▶ Directions for this task
Of all the lines below, output only those starting at the one with "Formation energy (eV/atom) | PBE gives −1.073" and ending at the one with "0.9886 0.9886 0.9771", both ends included, exactly as written.

▶ Provided data
****************

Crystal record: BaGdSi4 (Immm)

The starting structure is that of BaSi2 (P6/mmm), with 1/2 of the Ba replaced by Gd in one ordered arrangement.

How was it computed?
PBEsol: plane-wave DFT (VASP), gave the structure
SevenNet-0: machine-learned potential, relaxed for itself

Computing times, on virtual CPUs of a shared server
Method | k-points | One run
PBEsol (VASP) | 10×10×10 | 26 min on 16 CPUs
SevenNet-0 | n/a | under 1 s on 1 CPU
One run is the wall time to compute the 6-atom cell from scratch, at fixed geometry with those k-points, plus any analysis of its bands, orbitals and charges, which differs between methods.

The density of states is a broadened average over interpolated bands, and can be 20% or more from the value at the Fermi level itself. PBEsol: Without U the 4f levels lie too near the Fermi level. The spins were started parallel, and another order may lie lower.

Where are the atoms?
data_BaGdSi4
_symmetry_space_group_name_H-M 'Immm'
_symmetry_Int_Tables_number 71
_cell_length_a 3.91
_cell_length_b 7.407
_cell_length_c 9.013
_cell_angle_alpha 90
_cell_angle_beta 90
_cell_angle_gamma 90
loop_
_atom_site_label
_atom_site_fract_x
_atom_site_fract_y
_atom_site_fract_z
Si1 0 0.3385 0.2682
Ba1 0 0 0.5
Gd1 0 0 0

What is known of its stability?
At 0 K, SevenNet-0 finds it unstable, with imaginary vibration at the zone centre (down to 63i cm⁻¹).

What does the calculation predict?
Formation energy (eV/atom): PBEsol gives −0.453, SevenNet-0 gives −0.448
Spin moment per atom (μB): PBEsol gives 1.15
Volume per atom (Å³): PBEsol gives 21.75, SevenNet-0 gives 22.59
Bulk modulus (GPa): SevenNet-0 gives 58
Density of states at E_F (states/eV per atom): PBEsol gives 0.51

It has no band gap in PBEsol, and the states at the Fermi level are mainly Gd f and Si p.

****************

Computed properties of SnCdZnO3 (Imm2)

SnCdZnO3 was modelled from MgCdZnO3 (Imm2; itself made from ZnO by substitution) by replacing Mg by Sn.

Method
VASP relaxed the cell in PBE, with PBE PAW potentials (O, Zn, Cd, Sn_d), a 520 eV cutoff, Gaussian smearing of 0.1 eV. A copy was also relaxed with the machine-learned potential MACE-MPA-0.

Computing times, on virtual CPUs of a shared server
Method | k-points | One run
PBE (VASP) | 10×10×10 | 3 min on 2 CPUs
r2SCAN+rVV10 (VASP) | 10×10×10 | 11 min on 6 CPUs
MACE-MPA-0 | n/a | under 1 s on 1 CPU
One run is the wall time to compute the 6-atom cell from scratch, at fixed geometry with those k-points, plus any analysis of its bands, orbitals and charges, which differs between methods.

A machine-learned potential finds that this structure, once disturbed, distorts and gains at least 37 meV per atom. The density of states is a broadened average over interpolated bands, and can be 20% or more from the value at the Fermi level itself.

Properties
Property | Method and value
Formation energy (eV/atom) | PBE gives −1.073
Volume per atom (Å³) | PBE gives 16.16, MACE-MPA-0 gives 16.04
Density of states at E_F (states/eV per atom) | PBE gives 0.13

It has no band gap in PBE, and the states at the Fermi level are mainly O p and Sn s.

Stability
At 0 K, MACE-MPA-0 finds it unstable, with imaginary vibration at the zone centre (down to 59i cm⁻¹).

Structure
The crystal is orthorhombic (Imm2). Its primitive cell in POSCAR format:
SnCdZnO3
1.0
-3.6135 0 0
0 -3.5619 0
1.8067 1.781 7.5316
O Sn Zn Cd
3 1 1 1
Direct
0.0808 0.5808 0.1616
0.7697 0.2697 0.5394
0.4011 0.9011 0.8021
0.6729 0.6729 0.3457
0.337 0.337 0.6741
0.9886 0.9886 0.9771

****************

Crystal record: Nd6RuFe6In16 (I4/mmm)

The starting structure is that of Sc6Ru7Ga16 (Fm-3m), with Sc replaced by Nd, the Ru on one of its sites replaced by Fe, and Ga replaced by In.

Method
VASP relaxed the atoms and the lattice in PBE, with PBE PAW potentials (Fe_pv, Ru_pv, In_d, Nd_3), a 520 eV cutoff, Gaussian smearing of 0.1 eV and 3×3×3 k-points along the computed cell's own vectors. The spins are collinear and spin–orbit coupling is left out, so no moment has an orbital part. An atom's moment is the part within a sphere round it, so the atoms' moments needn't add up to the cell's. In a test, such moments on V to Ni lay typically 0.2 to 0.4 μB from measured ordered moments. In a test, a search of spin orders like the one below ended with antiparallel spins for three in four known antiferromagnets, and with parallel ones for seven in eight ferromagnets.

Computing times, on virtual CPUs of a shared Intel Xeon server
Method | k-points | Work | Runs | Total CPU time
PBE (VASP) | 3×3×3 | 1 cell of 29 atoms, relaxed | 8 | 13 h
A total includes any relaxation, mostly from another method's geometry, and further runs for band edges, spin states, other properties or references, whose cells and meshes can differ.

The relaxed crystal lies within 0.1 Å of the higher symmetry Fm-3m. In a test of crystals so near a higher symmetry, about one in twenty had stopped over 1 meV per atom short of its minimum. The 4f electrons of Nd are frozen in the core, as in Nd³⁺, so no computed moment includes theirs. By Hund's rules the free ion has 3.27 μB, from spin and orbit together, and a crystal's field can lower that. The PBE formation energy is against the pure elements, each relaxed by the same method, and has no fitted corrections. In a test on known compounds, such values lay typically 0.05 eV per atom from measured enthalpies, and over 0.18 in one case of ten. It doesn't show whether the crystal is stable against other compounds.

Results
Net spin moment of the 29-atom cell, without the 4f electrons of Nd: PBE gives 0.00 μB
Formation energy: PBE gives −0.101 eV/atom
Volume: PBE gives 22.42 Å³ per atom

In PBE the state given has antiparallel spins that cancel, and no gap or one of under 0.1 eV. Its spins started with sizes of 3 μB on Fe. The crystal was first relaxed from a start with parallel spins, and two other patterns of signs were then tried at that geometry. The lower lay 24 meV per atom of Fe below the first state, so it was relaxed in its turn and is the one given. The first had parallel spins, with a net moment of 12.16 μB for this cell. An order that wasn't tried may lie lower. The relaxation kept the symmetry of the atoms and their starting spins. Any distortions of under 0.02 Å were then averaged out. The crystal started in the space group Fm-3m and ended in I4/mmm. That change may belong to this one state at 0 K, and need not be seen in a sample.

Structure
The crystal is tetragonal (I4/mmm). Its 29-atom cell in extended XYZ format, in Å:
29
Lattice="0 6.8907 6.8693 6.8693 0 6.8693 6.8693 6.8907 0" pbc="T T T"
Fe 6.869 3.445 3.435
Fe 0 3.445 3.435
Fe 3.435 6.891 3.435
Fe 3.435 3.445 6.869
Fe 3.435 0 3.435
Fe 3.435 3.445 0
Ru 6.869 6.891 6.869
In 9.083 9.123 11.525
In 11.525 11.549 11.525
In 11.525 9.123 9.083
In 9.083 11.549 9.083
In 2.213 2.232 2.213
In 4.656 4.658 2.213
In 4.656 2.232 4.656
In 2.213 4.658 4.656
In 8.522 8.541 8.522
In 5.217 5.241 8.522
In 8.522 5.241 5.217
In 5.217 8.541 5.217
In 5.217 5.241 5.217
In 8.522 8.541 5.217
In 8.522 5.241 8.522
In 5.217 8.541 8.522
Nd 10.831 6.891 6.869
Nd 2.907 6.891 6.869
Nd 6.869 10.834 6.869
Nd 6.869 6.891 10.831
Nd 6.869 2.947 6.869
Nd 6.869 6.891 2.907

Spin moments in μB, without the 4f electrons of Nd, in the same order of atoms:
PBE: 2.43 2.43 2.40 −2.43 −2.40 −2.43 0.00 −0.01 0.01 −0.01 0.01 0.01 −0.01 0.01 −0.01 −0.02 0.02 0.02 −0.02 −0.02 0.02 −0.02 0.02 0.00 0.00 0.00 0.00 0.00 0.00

****************

▶ Solution
Formation energy (eV/atom) | PBE gives −1.073
Volume per atom (Å³) | PBE gives 16.16, MACE-MPA-0 gives 16.04
Density of states at E_F (states/eV per atom) | PBE gives 0.13

It has no band gap in PBE, and the states at the Fermi level are mainly O p and Sn s.

Stability
At 0 K, MACE-MPA-0 finds it unstable, with imaginary vibration at the zone centre (down to 59i cm⁻¹).

Structure
The crystal is orthorhombic (Imm2). Its primitive cell in POSCAR format:
SnCdZnO3
1.0
-3.6135 0 0
0 -3.5619 0
1.8067 1.781 7.5316
O Sn Zn Cd
3 1 1 1
Direct
0.0808 0.5808 0.1616
0.7697 0.2697 0.5394
0.4011 0.9011 0.8021
0.6729 0.6729 0.3457
0.337 0.337 0.6741
0.9886 0.9886 0.9771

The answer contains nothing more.